» **What the task requires**
Taking the line containing "amorphous silicon oxycarbide" as the first and the last line of the entries as the end, reproduce every line between them exactly, including both.

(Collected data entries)
Content starts
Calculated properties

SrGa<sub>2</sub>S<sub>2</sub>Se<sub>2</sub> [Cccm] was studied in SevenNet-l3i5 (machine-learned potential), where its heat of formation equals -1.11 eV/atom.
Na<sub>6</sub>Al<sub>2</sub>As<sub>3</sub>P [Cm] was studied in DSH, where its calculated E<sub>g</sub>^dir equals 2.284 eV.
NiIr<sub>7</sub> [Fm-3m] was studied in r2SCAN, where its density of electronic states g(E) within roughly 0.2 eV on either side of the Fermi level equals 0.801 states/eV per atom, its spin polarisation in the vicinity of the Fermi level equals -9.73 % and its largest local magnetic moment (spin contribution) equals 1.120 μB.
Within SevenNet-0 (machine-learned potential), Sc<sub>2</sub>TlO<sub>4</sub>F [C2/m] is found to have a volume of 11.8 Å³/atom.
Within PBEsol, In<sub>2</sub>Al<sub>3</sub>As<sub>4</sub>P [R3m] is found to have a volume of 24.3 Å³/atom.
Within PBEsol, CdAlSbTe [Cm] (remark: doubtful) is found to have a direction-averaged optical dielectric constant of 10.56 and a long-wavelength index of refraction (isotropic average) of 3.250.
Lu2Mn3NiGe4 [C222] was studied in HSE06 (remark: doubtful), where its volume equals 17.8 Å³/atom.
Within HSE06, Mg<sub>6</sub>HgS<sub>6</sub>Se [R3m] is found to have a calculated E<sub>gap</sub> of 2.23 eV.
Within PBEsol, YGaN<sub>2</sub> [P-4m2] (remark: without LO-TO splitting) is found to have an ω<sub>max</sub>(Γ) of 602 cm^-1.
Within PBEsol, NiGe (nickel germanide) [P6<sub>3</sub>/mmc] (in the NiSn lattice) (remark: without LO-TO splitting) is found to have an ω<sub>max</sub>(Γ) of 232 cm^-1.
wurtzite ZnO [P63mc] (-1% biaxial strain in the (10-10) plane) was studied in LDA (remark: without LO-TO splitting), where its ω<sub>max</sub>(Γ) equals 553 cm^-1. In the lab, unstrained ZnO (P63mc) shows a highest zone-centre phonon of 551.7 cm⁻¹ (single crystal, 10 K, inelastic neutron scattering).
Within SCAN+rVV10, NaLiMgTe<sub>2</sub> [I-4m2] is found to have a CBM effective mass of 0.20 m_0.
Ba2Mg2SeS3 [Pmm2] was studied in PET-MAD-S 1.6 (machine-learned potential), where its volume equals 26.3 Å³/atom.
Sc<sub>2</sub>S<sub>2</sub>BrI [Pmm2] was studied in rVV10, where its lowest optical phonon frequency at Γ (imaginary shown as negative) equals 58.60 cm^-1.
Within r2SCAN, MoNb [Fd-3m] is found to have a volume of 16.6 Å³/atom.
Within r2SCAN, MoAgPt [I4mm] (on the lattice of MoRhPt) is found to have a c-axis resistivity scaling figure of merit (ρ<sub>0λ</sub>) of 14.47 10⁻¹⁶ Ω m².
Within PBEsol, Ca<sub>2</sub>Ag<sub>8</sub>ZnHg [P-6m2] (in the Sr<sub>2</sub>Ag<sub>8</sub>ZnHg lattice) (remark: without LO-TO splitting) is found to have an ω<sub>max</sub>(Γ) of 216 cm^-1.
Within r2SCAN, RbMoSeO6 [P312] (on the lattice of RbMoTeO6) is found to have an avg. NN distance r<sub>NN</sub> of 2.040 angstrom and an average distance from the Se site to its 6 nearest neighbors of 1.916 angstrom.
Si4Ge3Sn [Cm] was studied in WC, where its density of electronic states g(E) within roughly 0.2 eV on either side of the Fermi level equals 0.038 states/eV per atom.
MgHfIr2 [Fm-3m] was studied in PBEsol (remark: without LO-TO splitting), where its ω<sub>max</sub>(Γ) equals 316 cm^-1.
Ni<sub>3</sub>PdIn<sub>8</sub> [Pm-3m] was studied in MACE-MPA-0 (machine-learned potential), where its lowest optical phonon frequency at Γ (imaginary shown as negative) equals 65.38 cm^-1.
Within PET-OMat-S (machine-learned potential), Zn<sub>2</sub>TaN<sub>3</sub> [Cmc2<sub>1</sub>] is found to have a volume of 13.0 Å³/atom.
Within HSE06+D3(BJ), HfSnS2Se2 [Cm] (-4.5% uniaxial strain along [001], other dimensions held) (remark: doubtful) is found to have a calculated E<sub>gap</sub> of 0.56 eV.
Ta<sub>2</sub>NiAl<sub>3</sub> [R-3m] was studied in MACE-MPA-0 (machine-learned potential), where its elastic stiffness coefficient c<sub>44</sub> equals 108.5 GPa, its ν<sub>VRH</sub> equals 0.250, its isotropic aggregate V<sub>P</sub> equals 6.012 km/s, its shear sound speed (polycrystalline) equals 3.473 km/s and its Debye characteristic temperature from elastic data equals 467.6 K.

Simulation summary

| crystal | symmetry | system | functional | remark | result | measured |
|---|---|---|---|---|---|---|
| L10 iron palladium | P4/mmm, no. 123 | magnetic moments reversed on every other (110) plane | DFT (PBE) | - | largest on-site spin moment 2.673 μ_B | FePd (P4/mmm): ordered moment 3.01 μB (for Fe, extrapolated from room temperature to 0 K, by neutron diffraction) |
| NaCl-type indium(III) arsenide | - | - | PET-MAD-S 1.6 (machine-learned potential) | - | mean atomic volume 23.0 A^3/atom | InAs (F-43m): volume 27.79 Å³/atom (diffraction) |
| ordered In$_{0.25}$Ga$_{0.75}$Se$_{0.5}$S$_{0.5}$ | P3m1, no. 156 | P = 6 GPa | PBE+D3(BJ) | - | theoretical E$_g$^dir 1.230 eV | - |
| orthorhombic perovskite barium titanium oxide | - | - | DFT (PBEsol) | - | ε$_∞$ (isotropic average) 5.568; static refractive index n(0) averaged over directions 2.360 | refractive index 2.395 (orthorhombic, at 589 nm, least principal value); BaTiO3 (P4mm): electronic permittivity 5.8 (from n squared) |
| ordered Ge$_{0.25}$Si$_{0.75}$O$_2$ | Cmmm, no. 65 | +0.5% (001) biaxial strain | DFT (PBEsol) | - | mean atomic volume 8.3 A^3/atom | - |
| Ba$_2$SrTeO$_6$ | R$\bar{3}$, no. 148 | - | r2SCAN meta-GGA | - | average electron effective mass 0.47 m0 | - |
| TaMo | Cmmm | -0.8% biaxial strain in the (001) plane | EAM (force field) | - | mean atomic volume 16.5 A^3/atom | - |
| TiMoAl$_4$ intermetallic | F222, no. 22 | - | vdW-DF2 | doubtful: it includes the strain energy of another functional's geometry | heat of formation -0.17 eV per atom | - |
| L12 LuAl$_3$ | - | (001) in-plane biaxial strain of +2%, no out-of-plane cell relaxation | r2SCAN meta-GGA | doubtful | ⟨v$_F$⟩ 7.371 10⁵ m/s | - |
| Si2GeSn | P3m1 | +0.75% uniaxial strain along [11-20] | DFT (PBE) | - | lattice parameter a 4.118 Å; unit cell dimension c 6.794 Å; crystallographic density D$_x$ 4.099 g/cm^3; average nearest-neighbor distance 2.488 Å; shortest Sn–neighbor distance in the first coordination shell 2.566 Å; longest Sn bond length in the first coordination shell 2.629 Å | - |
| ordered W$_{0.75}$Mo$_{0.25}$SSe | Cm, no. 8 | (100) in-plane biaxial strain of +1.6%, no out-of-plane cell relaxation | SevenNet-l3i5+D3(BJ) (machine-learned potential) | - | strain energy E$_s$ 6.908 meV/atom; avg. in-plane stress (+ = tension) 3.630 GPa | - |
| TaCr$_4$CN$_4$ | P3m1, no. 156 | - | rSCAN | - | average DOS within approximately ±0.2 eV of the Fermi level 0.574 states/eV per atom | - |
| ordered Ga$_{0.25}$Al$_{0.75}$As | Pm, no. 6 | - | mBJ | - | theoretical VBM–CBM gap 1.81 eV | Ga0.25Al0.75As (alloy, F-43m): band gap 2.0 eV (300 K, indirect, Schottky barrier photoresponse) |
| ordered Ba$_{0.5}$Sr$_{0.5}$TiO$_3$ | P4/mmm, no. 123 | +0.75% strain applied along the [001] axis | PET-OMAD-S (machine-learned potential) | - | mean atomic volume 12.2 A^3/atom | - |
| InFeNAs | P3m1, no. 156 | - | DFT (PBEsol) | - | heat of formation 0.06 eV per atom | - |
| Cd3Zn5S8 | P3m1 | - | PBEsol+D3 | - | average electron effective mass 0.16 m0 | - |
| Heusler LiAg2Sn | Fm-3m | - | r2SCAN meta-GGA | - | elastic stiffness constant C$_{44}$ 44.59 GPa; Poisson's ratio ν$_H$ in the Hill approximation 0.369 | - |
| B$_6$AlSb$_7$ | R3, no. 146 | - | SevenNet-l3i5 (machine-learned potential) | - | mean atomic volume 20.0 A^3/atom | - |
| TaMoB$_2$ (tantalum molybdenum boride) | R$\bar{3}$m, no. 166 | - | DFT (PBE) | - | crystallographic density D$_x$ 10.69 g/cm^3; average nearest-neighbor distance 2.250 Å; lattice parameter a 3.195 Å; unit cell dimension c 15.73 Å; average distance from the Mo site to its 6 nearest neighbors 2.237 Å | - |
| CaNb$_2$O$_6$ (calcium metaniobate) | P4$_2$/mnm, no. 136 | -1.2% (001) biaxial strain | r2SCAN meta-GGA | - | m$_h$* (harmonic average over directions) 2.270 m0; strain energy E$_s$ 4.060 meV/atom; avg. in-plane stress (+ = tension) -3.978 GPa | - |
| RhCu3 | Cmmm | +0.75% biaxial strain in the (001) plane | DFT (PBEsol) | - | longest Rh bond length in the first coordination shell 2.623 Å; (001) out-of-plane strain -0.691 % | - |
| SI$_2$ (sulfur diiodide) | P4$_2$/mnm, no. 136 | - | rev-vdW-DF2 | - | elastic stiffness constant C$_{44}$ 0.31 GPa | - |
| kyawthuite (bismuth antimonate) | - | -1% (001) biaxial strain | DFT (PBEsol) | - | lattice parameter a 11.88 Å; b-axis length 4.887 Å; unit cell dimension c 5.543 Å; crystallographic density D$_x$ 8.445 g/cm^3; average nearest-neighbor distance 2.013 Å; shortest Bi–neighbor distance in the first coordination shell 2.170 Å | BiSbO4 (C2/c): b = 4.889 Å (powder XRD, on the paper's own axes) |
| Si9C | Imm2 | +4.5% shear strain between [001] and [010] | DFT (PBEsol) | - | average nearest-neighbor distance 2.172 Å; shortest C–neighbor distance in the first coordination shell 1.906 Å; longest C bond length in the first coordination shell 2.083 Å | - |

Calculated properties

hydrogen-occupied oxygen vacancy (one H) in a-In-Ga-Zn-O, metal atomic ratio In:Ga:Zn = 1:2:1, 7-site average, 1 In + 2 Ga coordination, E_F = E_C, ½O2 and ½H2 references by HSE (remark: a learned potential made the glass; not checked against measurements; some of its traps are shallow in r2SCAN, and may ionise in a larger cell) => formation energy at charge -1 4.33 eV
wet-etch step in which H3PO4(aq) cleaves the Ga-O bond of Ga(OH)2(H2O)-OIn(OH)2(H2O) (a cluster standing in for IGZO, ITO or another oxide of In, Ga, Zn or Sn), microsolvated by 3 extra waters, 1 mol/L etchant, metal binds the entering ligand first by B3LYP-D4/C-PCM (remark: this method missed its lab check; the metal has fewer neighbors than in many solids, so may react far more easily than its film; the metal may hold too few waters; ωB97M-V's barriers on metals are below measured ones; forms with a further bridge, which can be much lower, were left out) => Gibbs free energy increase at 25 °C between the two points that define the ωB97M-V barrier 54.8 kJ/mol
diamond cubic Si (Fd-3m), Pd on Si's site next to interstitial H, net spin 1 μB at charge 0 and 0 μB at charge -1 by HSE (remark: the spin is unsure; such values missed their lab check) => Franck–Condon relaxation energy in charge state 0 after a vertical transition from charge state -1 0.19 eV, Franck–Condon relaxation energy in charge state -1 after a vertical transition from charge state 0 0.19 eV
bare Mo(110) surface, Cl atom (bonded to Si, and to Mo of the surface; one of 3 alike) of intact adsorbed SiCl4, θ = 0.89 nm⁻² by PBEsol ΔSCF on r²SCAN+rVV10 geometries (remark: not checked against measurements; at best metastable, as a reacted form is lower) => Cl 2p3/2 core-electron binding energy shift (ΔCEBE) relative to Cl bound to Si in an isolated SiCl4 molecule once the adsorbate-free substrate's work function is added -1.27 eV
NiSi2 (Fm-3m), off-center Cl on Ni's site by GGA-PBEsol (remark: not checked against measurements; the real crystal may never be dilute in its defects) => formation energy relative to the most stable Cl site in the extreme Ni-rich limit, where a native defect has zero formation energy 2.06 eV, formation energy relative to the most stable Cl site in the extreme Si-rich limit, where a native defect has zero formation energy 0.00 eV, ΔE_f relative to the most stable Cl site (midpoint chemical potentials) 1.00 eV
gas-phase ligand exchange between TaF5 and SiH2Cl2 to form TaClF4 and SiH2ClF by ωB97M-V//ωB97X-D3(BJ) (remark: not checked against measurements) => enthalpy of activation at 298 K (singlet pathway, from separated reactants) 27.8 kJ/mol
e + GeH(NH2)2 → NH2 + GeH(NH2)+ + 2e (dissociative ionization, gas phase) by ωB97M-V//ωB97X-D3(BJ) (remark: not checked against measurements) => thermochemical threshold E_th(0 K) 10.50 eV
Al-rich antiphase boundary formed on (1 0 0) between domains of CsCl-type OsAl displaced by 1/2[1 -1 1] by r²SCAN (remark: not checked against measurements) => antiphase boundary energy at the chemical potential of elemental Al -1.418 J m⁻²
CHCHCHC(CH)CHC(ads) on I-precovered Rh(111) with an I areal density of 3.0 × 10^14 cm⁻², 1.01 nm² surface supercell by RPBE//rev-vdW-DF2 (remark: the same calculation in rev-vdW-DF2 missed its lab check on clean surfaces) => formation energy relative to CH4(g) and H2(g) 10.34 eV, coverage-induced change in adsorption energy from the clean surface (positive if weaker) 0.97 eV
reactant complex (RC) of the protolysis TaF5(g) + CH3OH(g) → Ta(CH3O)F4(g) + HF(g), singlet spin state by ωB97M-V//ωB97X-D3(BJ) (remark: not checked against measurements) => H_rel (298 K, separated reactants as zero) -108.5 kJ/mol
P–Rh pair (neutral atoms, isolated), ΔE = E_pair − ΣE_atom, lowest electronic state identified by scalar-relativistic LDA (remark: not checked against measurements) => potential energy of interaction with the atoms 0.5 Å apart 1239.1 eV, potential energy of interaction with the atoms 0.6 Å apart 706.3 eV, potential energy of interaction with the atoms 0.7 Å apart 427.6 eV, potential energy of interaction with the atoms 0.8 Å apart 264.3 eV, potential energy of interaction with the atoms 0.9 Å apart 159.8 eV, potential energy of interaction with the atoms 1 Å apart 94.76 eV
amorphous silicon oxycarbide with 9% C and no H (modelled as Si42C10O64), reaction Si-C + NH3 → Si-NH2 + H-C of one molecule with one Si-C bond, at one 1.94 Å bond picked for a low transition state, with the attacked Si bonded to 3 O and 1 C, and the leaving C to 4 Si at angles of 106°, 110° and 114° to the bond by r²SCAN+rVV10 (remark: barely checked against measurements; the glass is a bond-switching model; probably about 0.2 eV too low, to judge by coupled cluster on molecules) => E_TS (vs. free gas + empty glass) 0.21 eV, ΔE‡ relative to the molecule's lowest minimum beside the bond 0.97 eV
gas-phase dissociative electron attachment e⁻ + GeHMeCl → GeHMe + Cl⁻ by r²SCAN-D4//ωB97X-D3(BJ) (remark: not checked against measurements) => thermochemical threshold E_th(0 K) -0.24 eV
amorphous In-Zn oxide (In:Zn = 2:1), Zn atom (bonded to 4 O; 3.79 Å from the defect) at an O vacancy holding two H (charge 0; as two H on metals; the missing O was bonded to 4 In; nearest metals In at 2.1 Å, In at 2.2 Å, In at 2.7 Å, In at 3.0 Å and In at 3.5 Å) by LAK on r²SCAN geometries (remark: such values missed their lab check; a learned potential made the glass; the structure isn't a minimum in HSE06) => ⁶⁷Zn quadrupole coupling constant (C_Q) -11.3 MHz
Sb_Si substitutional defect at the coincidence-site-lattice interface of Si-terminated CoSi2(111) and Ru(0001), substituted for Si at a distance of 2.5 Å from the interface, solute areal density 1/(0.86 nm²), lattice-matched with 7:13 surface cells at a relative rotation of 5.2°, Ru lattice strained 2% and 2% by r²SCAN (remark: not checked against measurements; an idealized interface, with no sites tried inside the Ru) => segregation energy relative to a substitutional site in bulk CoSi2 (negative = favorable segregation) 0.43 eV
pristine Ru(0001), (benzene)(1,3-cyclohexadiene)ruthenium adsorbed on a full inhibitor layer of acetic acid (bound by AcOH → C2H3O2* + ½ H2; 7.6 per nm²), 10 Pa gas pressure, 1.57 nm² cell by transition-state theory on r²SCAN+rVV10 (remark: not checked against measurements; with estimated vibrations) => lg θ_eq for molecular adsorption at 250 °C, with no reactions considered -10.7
Content ends
» **Result**
amorphous silicon oxycarbide with 9% C and no H (modelled as Si42C10O64), reaction Si-C + NH3 → Si-NH2 + H-C of one molecule with one Si-C bond, at one 1.94 Å bond picked for a low transition state, with the attacked Si bonded to 3 O and 1 C, and the leaving C to 4 Si at angles of 106°, 110° and 114° to the bond by r²SCAN+rVV10 (remark: barely checked against measurements; the glass is a bond-switching model; probably about 0.2 eV too low, to judge by coupled cluster on molecules) => E_TS (vs. free gas + empty glass) 0.21 eV, ΔE‡ relative to the molecule's lowest minimum beside the bond 0.97 eV
gas-phase dissociative electron attachment e⁻ + GeHMeCl → GeHMe + Cl⁻ by r²SCAN-D4//ωB97X-D3(BJ) (remark: not checked against measurements) => thermochemical threshold E_th(0 K) -0.24 eV
amorphous In-Zn oxide (In:Zn = 2:1), Zn atom (bonded to 4 O; 3.79 Å from the defect) at an O vacancy holding two H (charge 0; as two H on metals; the missing O was bonded to 4 In; nearest metals In at 2.1 Å, In at 2.2 Å, In at 2.7 Å, In at 3.0 Å and In at 3.5 Å) by LAK on r²SCAN geometries (remark: such values missed their lab check; a learned potential made the glass; the structure isn't a minimum in HSE06) => ⁶⁷Zn quadrupole coupling constant (C_Q) -11.3 MHz
Sb_Si substitutional defect at the coincidence-site-lattice interface of Si-terminated CoSi2(111) and Ru(0001), substituted for Si at a distance of 2.5 Å from the interface, solute areal density 1/(0.86 nm²), lattice-matched with 7:13 surface cells at a relative rotation of 5.2°, Ru lattice strained 2% and 2% by r²SCAN (remark: not checked against measurements; an idealized interface, with no sites tried inside the Ru) => segregation energy relative to a substitutional site in bulk CoSi2 (negative = favorable segregation) 0.43 eV
pristine Ru(0001), (benzene)(1,3-cyclohexadiene)ruthenium adsorbed on a full inhibitor layer of acetic acid (bound by AcOH → C2H3O2* + ½ H2; 7.6 per nm²), 10 Pa gas pressure, 1.57 nm² cell by transition-state theory on r²SCAN+rVV10 (remark: not checked against measurements; with estimated vibrations) => lg θ_eq for molecular adsorption at 250 °C, with no reactions considered -10.7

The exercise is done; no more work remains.